They were born in Charleston, South Carolina, USA. Sarah Moore Grimke was born on November 26, 1792 and Angelina Emily Grimke was born on February 20, 1805. Throughout their lives, they traveled throughout the North, lecturing about their first hand experiences with slavery on their family's plantation. Among the first women to act publicly in social reform movements, they received abuse and ridicule for their abolitionist activity. They both realized that women would have to create a safe space in the public arena to be effective reformers. They became early activists in the women's rights movement.
Judge John Faucheraud Grimké, the father of the Grimké sisters, was a strong advocate of slavery and of the subordination of women. A wealthy planter who held hundreds of slaves, Grimké fathered 24 children with his wife. He served as chief judge of the Supreme Court of South Carolina.
Sarah was the eighth child and Angelina was the youngest. Sarah said that at age five, after she saw a slave being whipped, she tried to board a steamer to a place where there was no slavery. Later, in violation of the law, she taught her personal slave to read.
Sarah wanted to become a doctor and follow in her father's footsteps. She studied constantly until her parents learned she intended to go to college with her brother Thomas- then they forbade her to study her brother's books or any language. Her father supposedly remarked that if she "had not been a woman, she would have made the greatest jurist in the land." After her studies were ended, Sarah begged her parents to allow her to become Angelina's godmother. She became part mother and part sister to her much younger sibling, and the two sisters had a close relationship all their lives. Sarah became an abolitionist in 1835.
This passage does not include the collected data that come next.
First-principles data

Zr4Al2CN [P-3m1], (0001) biaxial strain, ε = -1.2%
functional: optB88-vdW
D(E) averaged from about 0.2 eV below to about 0.2 eV above EF: 0.383 states/eV per atom

Mg2CuGeO4 [Cm], +1.5% [001] uniaxial strain
functional: rev-vdW-DF2
D(E) averaged from about 0.2 eV below to about 0.2 eV above EF: 0.340 states/eV per atom
E_strain: 0.620 meV/atom
uniaxial stress (+ tensile, − compressive): 1.411 GPa

MgPbBi2 [P4/mmm]
functional: GGA-PBE
D(E) averaged from about 0.2 eV below to about 0.2 eV above EF: 0.496 states/eV per atom
Fermi velocity averaged over the Fermi surface: 9.482 10⁵ m/s

C49 TiGe2
functional: optB88-vdW
D(E) averaged from about 0.2 eV below to about 0.2 eV above EF: 0.349 states/eV per atom
relative total energy (Fddd phase taken as zero): -1.64 meV/atom

FeSe [P63/mmc], on the lattice of MnSe
functional: DFT-LDA
D(E) averaged from about 0.2 eV below to about 0.2 eV above EF: 1.615 states/eV per atom
Fermi velocity averaged over the Fermi surface: 1.096 10⁵ m/s
largest on-site spin moment: 3.080 μ_B

HfSi3C2Ge2 [P3m1], P = 4 GPa
functional: SCAN
D(E) averaged from about 0.2 eV below to about 0.2 eV above EF: 0.248 states/eV per atom

Ti3V2CN4 [R-3m], +2.4% [11-20] uniaxial strain
functional: GGA-PBEsol
D(E) averaged from about 0.2 eV below to about 0.2 eV above EF: 0.488 states/eV per atom

Mg2CdCuO4 [P4mm]
functional: r2SCAN meta-GGA
remark: doubtful
D(E) averaged from about 0.2 eV below to about 0.2 eV above EF: 0.088 states/eV per atom

CaSr3 [Pm-3m]
functional: r2SCAN meta-GGA
remark: doubtful
D(E) averaged from about 0.2 eV below to about 0.2 eV above EF: 1.269 states/eV per atom
Fermi velocity averaged over the Fermi surface: 3.205 10⁵ m/s

Cu3AsSe4 [I-42m], -1.5% [001] uniaxial strain
functional: GGA-PBE
D(E) averaged from about 0.2 eV below to about 0.2 eV above EF: 0.345 states/eV per atom

Ta3Ge2Si4 [Fmm2]
functional: r2SCAN meta-GGA
D(E) averaged from about 0.2 eV below to about 0.2 eV above EF: 0.253 states/eV per atom

Co3Ge2 [P-6m2], +1.5% strain along [0001], no Poisson relaxation
functional: optB88-vdW
D(E) averaged from about 0.2 eV below to about 0.2 eV above EF: 0.925 states/eV per atom
spin polarization ratio near the Fermi energy: -29.43 %
largest on-site spin moment: 0.748 μ_B

TiMoS4 [Cm]
functional: r2SCAN+D3(BJ)
D(E) averaged from about 0.2 eV below to about 0.2 eV above EF: 0.547 states/eV per atom

dhcp Pd, (0001) biaxial strain, ε∥ = +3%, ε⊥ = 0
functional: r2SCAN meta-GGA
D(E) averaged from about 0.2 eV below to about 0.2 eV above EF: 2.314 states/eV per atom
Fermi velocity averaged over the Fermi surface: 2.072 10⁵ m/s

Ga4NPAs2 [R3m]
functional: r2SCAN meta-GGA
D(E) averaged from about 0.2 eV below to about 0.2 eV above EF: 0.054 states/eV per atom

TaSiCSn [Pmm2], -1.5% uniaxial strain along [001], other dimensions held
functional: r2SCAN meta-GGA
D(E) averaged from about 0.2 eV below to about 0.2 eV above EF: 0.588 states/eV per atom

L12 MgAg3 [Pm-3m]
functional: r2SCAN+rVV10
D(E) averaged from about 0.2 eV below to about 0.2 eV above EF: 0.273 states/eV per atom
Fermi velocity averaged over the Fermi surface: 12.79 10⁵ m/s

PdZnPb8 [C222], (010) biaxial strain, ε = +0.8%
functional: GGA-PBEsol
remark: doubtful: the k-mesh, or the interpolation on it, may be too coarse
D(E) averaged from about 0.2 eV below to about 0.2 eV above EF: 0.512 states/eV per atom

TiNbSi4 [Amm2]
functional: GGA-PBEsol
D(E) averaged from about 0.2 eV below to about 0.2 eV above EF: 0.416 states/eV per atom

Al3Zn [Pm-3m]
functional: LAK
D(E) averaged from about 0.2 eV below to about 0.2 eV above EF: 0.337 states/eV per atom
Fermi velocity averaged over the Fermi surface: 15.31 10⁵ m/s

Ag3Cu3Sn2 [Pmm2]
functional: PW91
D(E) averaged from about 0.2 eV below to about 0.2 eV above EF: 0.272 states/eV per atom

AuCd3 [Pm-3m], (001) biaxial strain, ε = +1.6%
functional: GGA-PBEsol
D(E) averaged from about 0.2 eV below to about 0.2 eV above EF: 0.292 states/eV per atom
E_strain: 0.492 meV/atom
average in-plane stress (tensile positive): 0.633 GPa

TlInAsBr [Fmmm], cell parameters taken from TlInAsI
functional: GGA-PBE
remark: doubtful
D(E) averaged from about 0.2 eV below to about 0.2 eV above EF: 0.137 states/eV per atom

Nb3Pb [Pm-3n], on the lattice of Nb3Al
functional: DFT-LDA
remark: doubtful: the average over energy may be far from the value at the Fermi level itself, and can even change the other way
D(E) averaged from about 0.2 eV below to about 0.2 eV above EF: 1.286 states/eV per atom

AlBNSb [Pmm2]
functional: GGA-PBE
D(E) averaged from about 0.2 eV below to about 0.2 eV above EF: 0.292 states/eV per atom
Fermi velocity averaged over the Fermi surface: 6.533 10⁵ m/s

Ti2SiCN2 [P3m1]
functional: GGA-PBEsol
D(E) averaged from about 0.2 eV below to about 0.2 eV above EF: 0.200 states/eV per atom

AsTe [F-43m]
functional: GGA-PBE
D(E) averaged from about 0.2 eV below to about 0.2 eV above EF: 0.749 states/eV per atom
Fermi velocity averaged over the Fermi surface: 6.597 10⁵ m/s
ΔE relative to the B1 phase: 308.4 meV/atom

Pb2HgSn2Te5 [P4mm], P = 2 GPa
functional: r2SCAN meta-GGA
D(E) averaged from about 0.2 eV below to about 0.2 eV above EF: 0.264 states/eV per atom

CsCl-type RuSi [Pm-3m], +1% biaxial strain in the (001) plane
functional: optB88-vdW
D(E) averaged from about 0.2 eV below to about 0.2 eV above EF: 0.150 states/eV per atom
E_strain: 4.188 meV/atom
average in-plane stress (tensile positive): 5.127 GPa

Pt4Ge3Si3 [P-6m2], +2% [11-20] uniaxial strain
functional: r2SCAN meta-GGA
D(E) averaged from about 0.2 eV below to about 0.2 eV above EF: 0.313 states/eV per atom
E_strain: 1.631 meV/atom
uniaxial stress (+ tensile, − compressive): 1.791 GPa

TiMoN [Imma], +1% uniaxial strain along [010]
functional: PW91
D(E) averaged from about 0.2 eV below to about 0.2 eV above EF: 0.609 states/eV per atom

PtNi3Si4 [P4mm]
functional: GGA-PBE
D(E) averaged from about 0.2 eV below to about 0.2 eV above EF: 0.301 states/eV per atom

Compound & Symmetry & Case & expt. & Theory & Remark & Result \\
\hline
CoPt$_4$CuAl$_2$ & Amm2 & - & - & PBEsol & - & ΔH$_f$ -0.64 eV atom⁻¹ \\
Rb$_3$YF$_6$ & P2$_1$/c & - & Rb3YF6 (I4/mmm): volume 20.16 Å³/atom (diffraction) & r²SCAN & - & cell volume per atom 20.8 Å³/atom \\
RhSbTe & P2$_1$3 & - & - & r²SCAN & - & ΔH$_f$ -0.56 eV atom⁻¹ \\
Si: the Si(001) surface with 2 Ge, 1 Si and 2 H added, structure c84166 & - & - & - & our DFT code (PBEsol) & - & energy referenced to the starting point -0.98 eV \\
TlYSe$_2$ & R-3m & - & - & HSE06 & - & calculated E$_g$ (direct) 2.58 eV \\
Li$_2$SiF$_6$ (lithium hexafluorosilicate) & P4$_2$/mnm & - & - & r²SCAN & - & net magnetic moment μ 0.00 μB per atom \\
boron-doped diamond (C) with [B] = 10^19.5 cm⁻³ grown at 1700 °C & - & - & - & VASP (PBEsol with hybrid band edges) & in holes, at the solubility limit & common logarithm of the doping limit per cubic centimetre 17.76 \\
Mg2AlO2(PO4) & C2/m & - & - & GW (G0W0 from r2SCAN) & - & calculated E$_{gap}$ 7.95 eV \\
Mo$_3$Ge$_4$Si$_2$ & I4/mmm & - & - & r²SCAN & - & atomisation energy per atom 4.85 eV atom⁻¹; density of states at the Fermi level 0.079 per eV per atom \\
H in Al containing 1000 ppm Y at 150 °C & - & - & - & PBE with harmonic solubility and trapping & - & log10 of the effective Sieverts' constant in mol m⁻³ Pa^−0.5 -8.20 \\
PbCdF$_6$ & R-3 & - & - & r²SCAN & - & crystal density 5.77 g/cm^3; formation energy ΔE$_{cp}$ relative to the most competing phases -21 meV atom⁻¹; atomisation energy per atom 3.39 eV atom⁻¹ \\
KBaCaPt & P3m1 & - & - & r²SCAN & - & net magnetic moment μ 0.00 μB per atom \\
W2NiB2 & Immm & (121) surface, no spin & - & r²SCAN & - & specific surface energy 3.32 J/m^2 \\
Cs$_2$TeS$_3$ & Pnma & - & - & r2SCAN+rVV10 & - & cell volume per atom 40.8 Å³/atom \\
HoNiSb$_2$ & P4/nmm & - & - & r²SCAN & - & crystal density 8.84 g/cm^3; formation energy ΔE$_{cp}$ relative to the most competing phases 71 meV atom⁻¹; density of states at the Fermi level 0.56 per eV per atom \\
HfZr$_2$ & Cmcm & - & - & r²SCAN & - & ΔH$_f$ 0.01 eV atom⁻¹ \\
ZnAl2Te4 & I-42m & (001) surface & - & r2SCAN+rVV10 & - & ionization potential (semilocal DFT) 5.18 eV; semilocal EA 3.46 eV \\
wurtzite cobalt(II) oxide & P6$_3$mc & - & CoO (Fm-3m): formation enthalpy -238.4 kJ/mol & r2SCAN+U & - & ΔH$_f$ -1.23 eV atom⁻¹ \\
Mg$_{15}$Os$_6$Sb$_2$H$_{36}$ & P-3m1 & - & - & r²SCAN & - & cell volume per atom 9.7 Å³/atom \\
CuI with Zn impurities at 10^15 cm⁻³, grown at 250 °C under conditions corresponding to 1 on a scale from anion-poor (0) to anion-rich (1) & - & - & - & HSE (33% exact exchange) defect energies in mass action & - & log₁₀(p/cm⁻³) 20.69 \\
La$_2$Ru$_2$Ag & I4/mmm & - & - & PBE & - & crystal density 7.85 g/cm^3; formation energy ΔE$_{cp}$ relative to the most competing phases 291 meV atom⁻¹; atomisation energy per atom 4.82 eV atom⁻¹; density of states at the Fermi level 1.11 per eV per atom \\
PrAgAl$_3$ & I4mm & - & - & r²SCAN & 4f moments left out & net magnetic moment μ 0.00 μB per atom \\
1.42 µm of AlGaAsP, doped to 1e15 cm⁻³ & - & - & - & PBEsol & - & formation energy with respect to the binary compounds 24.0 meV atom⁻¹ \\
Na5IO6 & C2/m & - & - & QSGW & - & calculated E$_{gap}$ 6.83 eV \\
NV⁻ in 3C-SiC with cap Sn and side C at (+2, +2, −2)% strain & - & - & - & our DFT code (PBE, 216 sites) & - & axial zero-field splitting 649.4 MHz; ZFS parameter E 266 MHz; ¹³C isotropic hyperfine constant a at the C1 site 49.0 MHz \\
AcPdPbBi & P4/nmm & - & - & r²SCAN & - & crystal density 10.61 g/cm^3; formation energy ΔE$_{cp}$ relative to the most competing phases 136 meV atom⁻¹; atomisation energy per atom 3.84 eV atom⁻¹; density of states at the Fermi level 0.60 per eV per atom \\
RuSi$_{37}$ & R3 & - & - & r²SCAN & - & ΔH$_f$ 0.03 eV atom⁻¹ \\
ZnSe with 3% ZnS, doped with 10^17.33 cm⁻³ Li, grown at 1000 °C with anion share 1 & - & - & - & VASP (PBEsol) & - & log₁₀(p/cm⁻³) 18.25; log10 of the compensating charge density in cm⁻³ 15.84; supersaturation Δμ -1.19 eV \\
CrB-type yttrium monosilicide & - & He interstitial & - & r²SCAN & - & interstitial helium binding energy -1.78 eV; effective volume of one added helium atom 4.2 Å³; total magnetic moment of the cell with one extra He atom relative to the pristine cell 0.00 μ_B \\
HfBrCl & R3m & - & - & HSE06+D3 & - & net magnetic moment μ 0.00 μB per atom \\
SnSe, doped with 10^18.35 cm⁻³ Na, grown at 300 °C with anion share 0.98 & - & - & - & HSE (33% exact exchange) & - & acceptor ionization energy E$_A$ 0.00300 eV \\
Au$_2$ZrBr$_6$ & C2/m & (001)-oriented surface & - & band alignment in G0W0 (on r2SCAN's bands) & - & ionization energy (G0W0) 7.12 eV; E$_{vac}$ − E$_{CBM}$ (G0W0, most stable face) 4.43 eV \\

Calculated properties

Ga2ScInO6 [R3, no. 146] by r²SCAN => V/N 10.9 Å^3/atom
WMoAl10 [P312], Si substituting for Al (site 4 of 5), 1 in 40 by GGA-PBEsol => length of lattice vector a 4.873 angstrom, unit cell dimension c 8.809 angstrom, average bond length at the dopant site (12 nearest neighbors) 2.754 angstrom, per-atom volume change ΔV/V_0 -0.409 %
fcc palladium, Pd_i×, 27-atom cell, from the pure elements by GGA-PBEsol => defect formation energy 6.63 eV
beta-elemental tin [I4_1/amd, no. 141] by GGA-PBE => DOS within ~0.2 eV of E_F 0.467 states/eV per atom, mean Fermi velocity ⟨v_F⟩ 12.94 10⁵ m/s
zirconium monogermanide [Fm-3m, no. 225], (001) face, 16.2 Å film by GGA-PBE => DOS within ~0.2 eV of E_F 0.210 states/eV per atom
Mg2AlInP2O10 [P2_1, no. 4] by GGA-PBEsol => E_f -2.49 eV per atom
TiSnS4 [P-3m1, no. 164], V_Sn×, 24-atom cell, from the pure elements by optB86b-vdW (remark: doubtful: it includes the strain energy of another functional's geometry) => defect formation energy 3.25 eV
Sc2InAlN4 [C2/m], (010) surface, 4.8 Å film by PET-OMAD-S (machine-learned potential) => specific surface energy 2.43 J m-2
Pt3Pd3SiGe2 [P-6, no. 174] by GGA-PBEsol => calculated E_g 0.00 eV
alpha-calcium dihydride, (010) face, 3.5 Å film by LDA => VBM depth below vacuum 5.63 eV
Si2CO6 [C2, no. 5], B_C, 25% B by GGA-PBEsol => length of lattice vector a 7.646 angstrom, lattice constant b 4.859 angstrom, unit cell dimension c 5.095 angstrom, average bond length at the dopant site (4 nearest neighbors) 1.452 angstrom, per-atom volume change ΔV/V_0 1.873 %
YSc3In4Al4N12 [P3m1, no. 156] by SevenNet-0+D3(BJ) (machine-learned potential) => elastic stiffness c44 86.23 GPa, largest normal-mode wavenumber at the simulation cell's Brillouin-zone center 652.9 cm-1, energy relative to the composition-weighted average of ScInAlN3 and YInAlN3 in their P3m1 forms 8.428 meV atom⁻¹, VRH Poisson's ratio 0.311, speed of sound (longitudinal, polycrystalline) 6.878 km s⁻¹, S-wave velocity of the polycrystalline material 3.605 km s⁻¹
ZrTi2 [P6/mmm, no. 191] by r²SCAN => DOS within ~0.4 eV of E_F 0.973 states/eV per atom
tantalum monophosphide [I4_1md, no. 109] by r²SCAN => V/N 15.8 Å^3/atom
ordered Sn0.5Ge0.5 [P6_3mc, no. 186], (10-10) face, 11.1 Å film, hydrogen-capped by LDA => calculated lowest direct band-gap energy E_dir 0.493 eV
InAlPAs [P3m1, no. 156] by GGA-PBE => length of lattice vector a 4.108 angstrom, unit cell dimension c 6.807 angstrom, D_calc 4.134 g/cm^3, mean NN distance 2.500 angstrom, minimum distance between any two atoms 2.470 angstrom
ordered SnS0.8Se1.2 [P-3m1, no. 164] by PBEsol+D3 (remark: doubtful: it includes the strain energy of another functional's geometry) => E_f -0.43 eV per atom
PdNiGeSi [Pmm2], (110) surface, 9.3 Å film by GGA-PBEsol => calculated E_g 0.00 eV
TiSSe [P3m1, no. 156], sheet, 1 layer by optB88-vdW => DOS within ~0.2 eV of E_F 0.246 states/eV per atom
zinc-blende GaP [F-43m], (110) surface, 3.8 Å film by PBE+D3(BJ) => VBM depth below vacuum 5.58 eV [measured: ionisation energy = 5.95 eV ((110) face)]
fluorite cadmium difluoride, (110) face, 5.6 Å film by LDA => specific surface energy 0.78 J m-2
PtAsF [P3m1, no. 156] by rev-vdW-DF2 => V/N 16.7 Å^3/atom
WS2 [P63/mmc], neutral W vacancy, under -1.5% of biaxial strain in the (0001) plane, 24-atom cell by vdW-DF-cx (remark: doubtful) => M_tot per cell 0.354 μ_B, max. atomic spin moment m_s 0.038 μ_B
Si2CGe [P3m1, no. 156], (11-20) face, 6.9 Å film by GGA-PBE => VBM depth below vacuum 4.40 eV
SiGeN2O [P2_1, no. 4], (100) face, 14.5 Å film by GGA-PBE => mean NN distance 1.705 angstrom, film thickness (nucleus to nucleus) 13.04 angstrom, minimum distance between any two atoms 1.623 angstrom
GeSi2N4 [Imma, no. 74], O_N (next to 1 Ge and 3 Si), 1 in 16 by SevenNet-l3i5 (machine-learned potential) => substitution energy -1.29 eV
PdPtGe [P1] by r²SCAN => length of lattice vector a 3.630 angstrom, lattice constant b 6.577 angstrom, unit cell dimension c 6.607 angstrom
c-boron monoarsenide by PBE0@PBE => calculated E_g 2.47 eV [measured: band gap = 1.82 eV (cubic (zinc blende), single crystal, 300 K, UV-visible absorption)]
NiCu2Al [P2/m], under +3.6% of biaxial strain in the (010) plane (on the ordered crystal's own axes) by optB88-vdW => DOS within ~0.4 eV of E_F 0.433 states/eV per atom
hexagonal antiperovskite NaBa3N, (11-20) face, 8.3 Å film by GGA-PBEsol => mean NN distance 2.975 angstrom, film thickness (nucleus to nucleus) 7.825 angstrom, minimum distance between any two atoms 2.640 angstrom
WGeSi [I4mm, no. 107] by optB86b-vdW (remark: doubtful: it includes the strain energy of another functional's geometry) => E_f -0.10 eV per atom
Sc2In3Al2N7 [R3m, no. 160], O_N (site 2 of 7), 14.3% O by r²SCAN => length of lattice vector a 3.140 angstrom, unit cell dimension c 56.21 angstrom, per-atom volume change ΔV/V_0 3.141 %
a-InGaZnO₄ model prepared by cooling at 270 K/ps, In atom (bonded to 5 O; 3.91 Å from the defect) at an O vacancy holding one H (charge -1; as H on metal; the missing O was bonded to 1 In, 1 Ga and 1 Zn; nearest metals Zn at 1.5 Å, Ga at 2.0 Å, In at 2.8 Å, In at 3.2 Å and Ga at 3.3 Å) / HSE06 on r²SCAN geometries (remark: such values missed their lab check, which had only other elements; a learned potential made the glass; it may ionize in a larger cell; metals trap two of the electrons, and in HSE06 such forms are almost never as stable as charge +1) / quadrupole coupling constant C_Q of ¹¹⁵In -264 MHz
Sn(NMe2)4 adsorbed on Si0.5Ge0.5(100)-(2×1), with one H on each dimer atom, coverage 0.82 per nm², intact / r²SCAN+rVV10 (remark: one random arrangement of the alloy; at best metastable, as a reacted form is lower in r2SCAN+rVV10) / deformation energy of the surface 0.01 eV / deformation energy of the adsorbate 0.03 eV / E_int between the deformed adsorbate and surface -0.70 eV / dispersion component of the adsorption energy from the nonlocal correlation functional -0.56 eV
t-phase Hf₀.₅Zr₀.₅O₂ (space group P42/nmc) with 6.25 cation% Si, clamped to the polar phase's (111) plane at -3% biaxial strain, in its own lowest orientation, one quasi-random Hf15Zr15Si2O64 cell / r²SCAN+rVV10 (remark: the tetragonal cell is distorted, and is tetragonal only on average) / O effective coordination number 3.0 / average bond length of O 2.068 angstrom
P substituting for S in free-standing monolayer 2H-WS₂ / HSE / equilibrium charge state at midgap -1 e / highest stable charge state 0.00 e / lowest accessible stable charge state q -1 e
IrAl in #221, Ti substituting for Ir (TiIr) / r²SCAN / defect relaxation volume (216-site supercell) 3.6 Å3 / distance from the point-defect atom to the closest aluminum atom 2.62 angstrom / net atomic charge of the Ti defect atom from Bader analysis 0.79 e / Ti defect site moment along the supercell's total magnetic moment 1.54 Bohr magnetons
3-atom palladium nucleus on the clean monoclinic HfO₂(1̄11) surface, lowest form found, unreacted with the surface / r²SCAN+rVV10 (remark: this method missed its lab check; this method wrongly makes the bulk metal magnetic) / energy per metal atom referenced to the bulk phase of the metal 1.66 eV
wurtzite GaN with Sc on 41.7% of the cation sites, stress-free, one quasi-random Ga28Sc20N48 cell, uniform polarization reversal through the layered hexagonal structure / r²SCAN+rVV10 / volume per cation site at the transition state 23.78 Å3 / lattice parameter ratio c/a of the transition-state structure 1.294 / calculated band-gap energy (at the transition state) 2.1 eV
rutile TiO₂ (221)[11̄0] symmetric tilt grain boundary / r²SCAN (remark: not checked against measurements; may depend on the cell's size) / γGB 1.045 J/m^2 / grain-boundary free volume per unit area 1.00 angstrom
cluster of 5 Ti atoms on Si(111) with each top Si atom bonded to one CH₃, lowest form found, unreacted with the surface / GGA-PBEsol (remark: the same calculation in r2SCAN+rVV10 missed its lab check; may include a change of the surface itself; rests on an intact structure that is metastable against reacting with the surface) / energy per metal atom referenced to the bulk phase of the metal 2.54 eV / cohesive energy per atom of the adsorbed cluster, including its bonding to the surface, vs. free atoms (positive = bound) 3.28 eV / energy to split into supported clusters of 3 and 2 atoms 2.85 eV
β-Si3N4(0001) with 6.0 OH and 6.0 NH per nm², HfCl4 adsorbed on a full inhibitor layer of (dimethylamino)trimethylsilane (bound by SiMe3(NMe2) + H* → SiC3H9* + C2H7N; 2.0 per nm²), 1.50 nm² cell, gas at 10 Pa / transition-state theory on ωB97M-V//r²SCAN+rVV10 (remark: not checked against measurements; the slab has a lower form; with estimated vibrations) / log₁₀ of the equilibrium fractional surface coverage of the undissociated molecule at 250 °C, reactions excluded -9.6
Ta(110) with 3.3×10¹⁴ cm⁻² Cl adsorbed on the terrace, etch step *TaCl3 + *Cl → TaCl4(g) (the Ta is an adatom, and takes Cl from the terrace), 1.23 nm² cell / RPBE//r²SCAN+rVV10 (remark: not checked against measurements; the open-shell product is less sure) / overall barrier including desorption (largest rise from any state to a later one) 2.68 eV
niobium disilicide in #180, silicon-on-niobium-site plus niobium monovacancy pair / r²SCAN + transition-state theory with r²SCAN vibrations (remark: this method missed its lab check on diffusion in compounds; a lower path may exist) / log10 of the basal-plane defect diffusion coefficient in cm²/s at 300 °C -39.5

In August 1837 Angelina wrote a letter to the Liberator and she explained how her participation in the movement against slavery led her to a better recognition of women's lack of basic freedoms.
She said, "The discussion of the wrongs of slavery has opened the way for the discussion of other rights, and the ultimate result will most certainly be...the letting of the oppressed of every grade and description go free".
In 1838 the sisters became the first women to address a meeting of the Massachusetts state legislature, when they spoke about slavery and abolitionism. Their appearance caused a sensation. Their work with the abolitionist society helped to attract thousands of women in New England to the movement as many came to hear Sarah and Angelina speak at public lectures.
In 1848 Sarah wrote a paper titled Letters on the Equality of the Sexes and the Condition of Women which answered many questions asked in a letter by a group of ministers who reprimanded the sisters for stepping out of what the ministers called their "women's proper sphere."
In 1848, Angelina married the abolitionist Theodore Weld, who also supported women's rights. Initially both Welds planned for Angelina to remain active in the abolitionist movement, but the time demands of running a home and being a wife and mother forced Angelina to retire from public life. Sarah moved in with her sister and brother-in-law, and also retired from public life.
Although the sisters no longer spoke publicly, they remained privately active as both abolitionists and feminists. In 1839 the sisters edited American Slavery as It Is: Testimony of a Thousand Witnesses, a collection of newspaper stories from southern papers written by southern newspaper editors. Angelina bore three children, in 1839, 1841, and 1844, following which she suffered uterine prolapse.
Until 1854, Theodore was often away from home, either on the lecture circuit or in Washington. After that, financial pressures forced him to take up a more lucrative profession. For a time they lived on a farm and operated a boarding school. Many abolitionists, including Elizabeth Cady Stanton, sent their children to the school. Eventually, it grew to become a cooperative, the Raritan Bay Union.